Friday, January 07, 2011

Tips to file away for next year's holiday parties

{Photo by rocketlass.}

I wish I had read Frans G. Bengtsson's odd and endlessly entertaining novel The Long Ships (1954) before the holidays. I'm fortunate enough to be part of a more or less strife-free family, but for those of you who aren't, I think I could have drawn on Bengtsson's account of tenth-century Viking adventures to offer some familiar scenes, or even some guidance, as you embarked on the holiday gauntlet.
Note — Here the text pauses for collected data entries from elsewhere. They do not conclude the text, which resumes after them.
First-principles data

| Compound | Space group | System | Method | Remark | Result | expt. |
|---|---|---|---|---|---|---|
| Na2CaO2 | P-3m1 | - | GGA-PBEsol | - | lowest optical phonon at the zone centre (negative if imaginary) 168.2 cm⁻¹; mean electronic relative permittivity 3.422; mean lattice thermal conductivity at 300 K 5.534 W/(m K); lattice thermal conductivity across the c axis at 300 K 5.842 W/(m K); lattice thermal conductivity along the c axis at 300 K 4.917 W/(m K); mean lattice thermal conductivity at 300 K with a single isotope of each element 5.547 W/(m K) | - |
| LiAg3I4 | I-42m | +3% biaxial strain in the (001) plane | HSE | - | calculated band gap 3.00 eV | - |
| InGaSTe2 | Cc | -1% biaxial strain in the (001) plane | r²SCAN | - | energy relative to the unstrained cell 1.109 meV/atom; mean in-plane stress, positive in tension -0.577 GPa | - |
| ordered Ge0.25Sn0.625Si0.125 | Cmm2 | +3% biaxial (001) strain at constant perpendicular cell length | GGA-PBEsol | without LO-TO splitting | highest zone-center phonon 308 cm⁻¹ | - |
| CuAu-type CuGaSe2 | - | - | rVV10 | - | lowest optical phonon at the zone centre (negative if imaginary) 62.85 cm⁻¹ | - |
| NiSiP2 | P-4m2 | - | PET-OMat-S (machine-learned potential) | - | bulk modulus 105 GPa | - |
| PbHg2MgS4 | I-4 | - | r²SCAN | - | formation energy -0.62 eV per atom | - |
| Cs2SnBrCl3I2 | Fmm2 | +3% biaxial (100) strain at constant perpendicular cell length | HSE | - | calculated smallest direct gap 2.023 eV | - |
| cubic ZrC | - | - | PET-OMAD-S (machine-learned potential) | without LO-TO splitting | highest zone-center phonon 399 cm⁻¹ | zone-centre TO phonon 13 THz, or 434 cm⁻¹ (zone-centre optical mode, TO and LO not distinguished) |
| Rb3GaP2O8 | C2/m | - | r2SCAN+D4 | - | calculated smallest direct gap 5.278 eV | - |
| Mg2Ge3O8 | C2/m | - | GGA-PBEsol | - | static dielectric constant 10.0 | - |
| Ga2Te5 | I4/m | - | r²SCAN | - | lowest optical phonon at the zone centre (negative if imaginary) 64.29 cm⁻¹; mean lattice thermal conductivity at 300 K 2.898 W/(m K); lattice thermal conductivity across the c axis at 300 K 2.233 W/(m K); lattice thermal conductivity along the c axis at 300 K 4.228 W/(m K); mean lattice thermal conductivity at 300 K with a single isotope of each element 2.948 W/(m K) | - |
| ordered In0.5Al0.5N | R3m | - | HSE | - | calculated band gap 1.67 eV | In0.5Al0.5N (alloy, wurtzite, P63mc): optical gap 2.56 eV (film, sputtered on sapphire, degenerate n-type 10^20-10^21 cm-3, Burstein-Moss shifted) |
| HfZr2Ru3 | P4/mmm | -3% strain applied along the [001] axis | GGA-PBEsol | - | density of states within about 0.2 eV of the Fermi level 0.306 states/eV per atom; energy relative to the unstrained cell 15.20 meV/atom; uniaxial stress, positive in tension -9.878 GPa | - |
| TiZnNi6 | Cmmm | - | r²SCAN | - | volume 11.2 Å³ per atom | - |
| CuNbO3 | R-3 | - | r²SCAN | doubtful | hole mass (harmonic mean over directions) 4.714 m_e | - |
| TiTaV2Ge2 | P4mm | - | r²SCAN | - | resistivity times mean free path, ρλ (along c) 28.45 10⁻¹⁶ Ω m² | - |
| ordered Mg0.2Zn0.8 | I4/m | - | GGA-PBEsol | without LO-TO splitting | highest zone-center phonon 252 cm⁻¹ | - |
| pyrochlore Lu2Hf2O7 | - | - | r2SCAN+D3(BJ) | - | lowest optical phonon at the zone centre (negative if imaginary) 21.47 cm⁻¹; mean electronic relative permittivity 4.286; long-wavelength refractive index (mean over directions) 2.070; birefringence (extraordinary less ordinary index) 0.000 | - |
| CoFePt2 | I-4m2 | - | PBEsol+DMFT | not the ground state | largest lasting moment of a d shell in the paramagnet 2.683 μB; largest instantaneous moment of a d shell 2.884 μB | - |
| ScPdP | P-62m | - | optB86b-vdW | - | density of states within about 0.2 eV of the Fermi level 0.179 states/eV per atom | - |
| AgAu5TaNbS8 | P-4m2 | - | PET-MAD-S 1.6 (machine-learned potential) | - | highest zone-centre vibration of the computed cell 391.5 cm⁻¹; energy of mixing from Ag6TaNbS8 and Au6TaNbS8 in the P-4m2 structure -1.815 meV/atom | - |
| BaRh2GeAs | I4mm | - | r²SCAN | - | lowest optical phonon at the zone centre (negative if imaginary) 79.03 cm⁻¹ | - |
| ScAu4Sn | P6/mmm | - | PET-OMat-S (machine-learned potential) | without LO-TO splitting | highest zone-center phonon 197 cm⁻¹ | - |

You may, for example, recognize a particularly acute example of the resentful guest:
Great men from all over the north came to Jellinge to celebrate Yule with King Harald. . . . The principal guest was King Harald's son, King Sven Forkbread, who had arrived from Hedeby with a large following. Like all King Harald's sons, he was the child of one of his father's concubines; and there was little love lost between him and his father, so that in general they avoided each other as much as possible. Every Yule, though, King Sven made the journey to Jellinge, and everybody knew why. For it often happened at Yule, when the food was richer and the drink stronger than at any other time in the year, that old men suddenly died, either in bed or on the drinking-bench. This had been the case with old King Gorm, who had lain unconscious for two days after a surfeit of Yuletide pork and had then died; and King Sven wanted to be near the royal coffers when his father passed over. For many Yules now he had made the journey in vain, and each year his impatience increased.
And, as those from disputatious families can surely attest, when you've got guests who insist on taking a heaping helping of insult as a part of their entree, it's best to have explicit ground rules:
When everyone was in his place, the groom of the bedchamber announced in a gigantic voice that the peace of Christ and of King Harald reigned in the hall, and that no edged implements might be used except for the purpose of cutting up food; any cut, thrust, or open wound caused by weapon, ale-tankard, meat-bone, wooden platter, ladle, or clenched fist would be reckoned as plain murder, and would be regarded as sacrilege against Christ and as an unpardonable crime, and the miscreant would have a stone tied round his neck and be drowned in deep water.
However, ven the best planning, and the most selfless forbearance, cannot always avail you:
In the evening a man from Halland told them about a great wedding that he had been present at in Finnveden, among the wild people of Smaland. During the celebrations a dispute had broken out concerning a horse deal, and knives had quickly appeared; whereupon the bride and her attendant maidens had encouraged the disputants to settle the matter there and then. However, when the bride, who belonged to a well-known local family, saw her uncle's eye gouged out by one of the bridegroom's kinsmen, she had seized a torch from the wall and hit her bridegroom over the head with it, so that his hair caught fire. One of the bridesmaids, with great presence of mind, had forced her petticoat over his head and twisted it tight, thereby saving his life, though he screamed fearfully and his head, when it appeared again, was burned black and raw. Meanwhile the first had caught the straw on the floor, and eleven drunken or wounded men lying in it had been burned to death; so that this wedding was generally agreed to have been one of the best they had had for years in Finnveden, and one that would be long remembered.
In other words, the one true lesson of The Long Ships? Don't invite Vikings to your holiday parties.